I generally advise against running condor_q if you think your scheduler is overloaded. It really only makes things worse. But what kind of condor_q query returns nothing and doesn't initiate a queue scan? Something like:

condor_q -better-analyze <job>

?

I can't think of any others that are safe in this case and even the above is a call that's not going to help the situation.
 
 3) Looking at the history file (with condor_history), you can compare the CompletionDate with the EnteredCurrentStatus and JobFinishedHookDone attributes. Any drift can indicate a backup in the Schedd.

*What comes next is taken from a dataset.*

Simulation summary

When the (110) surface plane of cubic FeTi [No. 221] (film thickness 10.3 Å) is calculated with GGA-PBEsol (remark: doubtful), the D(E) averaged from about 0.2 eV below to about 0.2 eV above EF is 0.810 states/eV per atom. We ran revPBE on the (110) surface plane of orthorhombic CoMnNiPd [No. 25] (film thickness 4.2 Å) and found that its D(E) averaged from about 0.2 eV below to about 0.2 eV above EF is 1.053 states/eV per atom, its spin polarisation of the electronic states near the Fermi level is -65.92 % and its maximum local spin moment is 3.941 μ_B. We ran GGA-PBEsol on orthorhombic GePdPtSi [No. 31] and found that its D(E) averaged from about 0.2 eV below to about 0.2 eV above EF is 0.256 states/eV per atom. We ran GGA-PBE on a film with its surfaces parallel to the (111) planes of InSc₃ (ca. 8 Å thick, outermost indium exchanged for magnesium) and found that its D(E) averaged from about 0.2 eV below to about 0.2 eV above EF is 1.740 states/eV per atom. When the (100) surface plane of tetragonal B₂CNi₂Y [No. 139] (film thickness 7.1 Å) is calculated with RPBE, the D(E) averaged from about 0.2 eV below to about 0.2 eV above EF is 0.502 states/eV per atom. We ran PBE+rVV10L on the (112̄0) surface plane of rhombohedral CoCu [No. 166] (film thickness 3.7 Å) and found that its D(E) averaged from about 0.2 eV below to about 0.2 eV above EF is 1.142 states/eV per atom, its spin polarisation of the electronic states near the Fermi level is -70.24 % and its maximum local spin moment is 1.882 μ_B. When the (010) surface plane of orthorhombic C₃MoNbW [No. 38] (film thickness 5.9 Å) is calculated with GGA-PBE, the D(E) averaged from about 0.2 eV below to about 0.2 eV above EF is 0.587 states/eV per atom. We ran LDA (VWN) on a nanosheet of tetragonal SiSnTe [No. 129] (2 monolayers) and found that its D(E) averaged from about 0.2 eV below to about 0.2 eV above EF is 0.479 states/eV per atom. When the (11-20) surface of RuIr [R-3m] (6.8 Å film) is calculated with revPBE, the D(E) averaged from about 0.2 eV below to about 0.2 eV above EF is 1.398 states/eV per atom. We ran r²SCAN on the (110) surface of CsRb3 [Fm-3m] (16.0 Å film) and found that its D(E) averaged from about 0.2 eV below to about 0.2 eV above EF is 0.898 states/eV per atom. When a film with its surfaces parallel to the (101̄0) planes of Al (thickness t ≈ 7 Å) is calculated with GGA-PBE, the D(E) averaged from about 0.2 eV below to about 0.2 eV above EF is 0.444 states/eV per atom. We ran PBE+D3(BJ) on monoclinic SSe₃SnV [No. 8] and found that its D(E) averaged from about 0.2 eV below to about 0.2 eV above EF is 0.479 states/eV per atom, its spin polarisation of the electronic states near the Fermi level is 35.00 % and its maximum local spin moment is 0.732 μ_B. We ran GGA-PBE on the (001) surface plane of monoclinic ordered PdTe₀.₅S₁.₅ [No. 4] (film thickness 6.2 Å) (remark: doubtful: the cells may differ in a second way, such as a distortion that only some of them made, so their differences needn't come from the stated change) and found that its D(E) averaged from about 0.2 eV below to about 0.2 eV above EF is 0.213 states/eV per atom. We ran GGA-PBE on orthorhombic ordered TaAs₀.₅P₀.₅ [No. 44] and found that its D(E) averaged from about 0.2 eV below to about 0.2 eV above EF is 0.133 states/eV per atom. We ran GGA-PBEsol on a film with its surfaces parallel to the (001) planes of Ca₂CuO₃ (ca. 12 Å thick, outermost calcium exchanged for strontium) (remark: doubtful) and found that its D(E) averaged from about 0.2 eV below to about 0.2 eV above EF is 0.119 states/eV per atom. We ran PBE+D3 on the (11-20) surface of ZnSnN2 [P-6m2] (5.4 Å film) and found that its D(E) averaged from about 0.2 eV below to about 0.2 eV above EF is 0.315 states/eV per atom. We ran GGA-PBEsol on the (001) surface plane of orthorhombic TaW₂ [No. 69] (film thickness 6.8 Å) and found that its D(E) averaged from about 0.2 eV below to about 0.2 eV above EF is 0.888 states/eV per atom. When monoclinic In₆Sn [No. 12] is calculated with r²SCAN, the D(E) averaged from about 0.2 eV below to about 0.2 eV above EF is 0.423 states/eV per atom. We ran GGA-PBE on the (100) surface plane of tetragonal GeSiW [No. 107] (film thickness 8.1 Å) and found that its D(E) averaged from about 0.2 eV below to about 0.2 eV above EF is 0.546 states/eV per atom. We ran optB88-vdW on the (010) surface of TiAl2 [Cmmm] (17.9 Å film) and found that its D(E) averaged from about 0.2 eV below to about 0.2 eV above EF is 0.444 states/eV per atom. When rock-salt TiN [Fm-3m] is calculated with GGA-PBE, the D(E) averaged from about 0.2 eV below to about 0.2 eV above EF is 0.408 states/eV per atom and the Fermi-surface average of vF is 7.221 10⁵ m/s. When CSi7 [R3m] is calculated with LDA, the D(E) averaged from about 0.2 eV below to about 0.2 eV above EF is 0.070 states/eV per atom. We ran r²SCAN on trigonal CrSeTe [No. 156] and found that its D(E) averaged from about 0.2 eV below to about 0.2 eV above EF is 0.423 states/eV per atom, its Fermi-surface average of vF is 5.545 10⁵ m/s, its spin polarisation of the electronic states near the Fermi level is 39.87 % and its maximum local spin moment is 2.739 μ_B. We ran GGA-PBE on a (001) film of ScS (about 8 Å thick, with In for the outermost Sc) and found that its D(E) averaged from about 0.2 eV below to about 0.2 eV above EF is 0.921 states/eV per atom.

This is assuming you have jobs completing of course. And history turned on.
 
 4) Compare the reported count of running jobs in the Schedd (condor_q | tail -n1) to the condor_status -schedd. Some small drift is acceptable.

If you're trying to avoid using condor_q you can look at the job_queue.log file instead. If you grep on "JobStatus 2" you'll get a list of running jobs to compare to the condor_status view of the world.

Hope that helps!

- Ian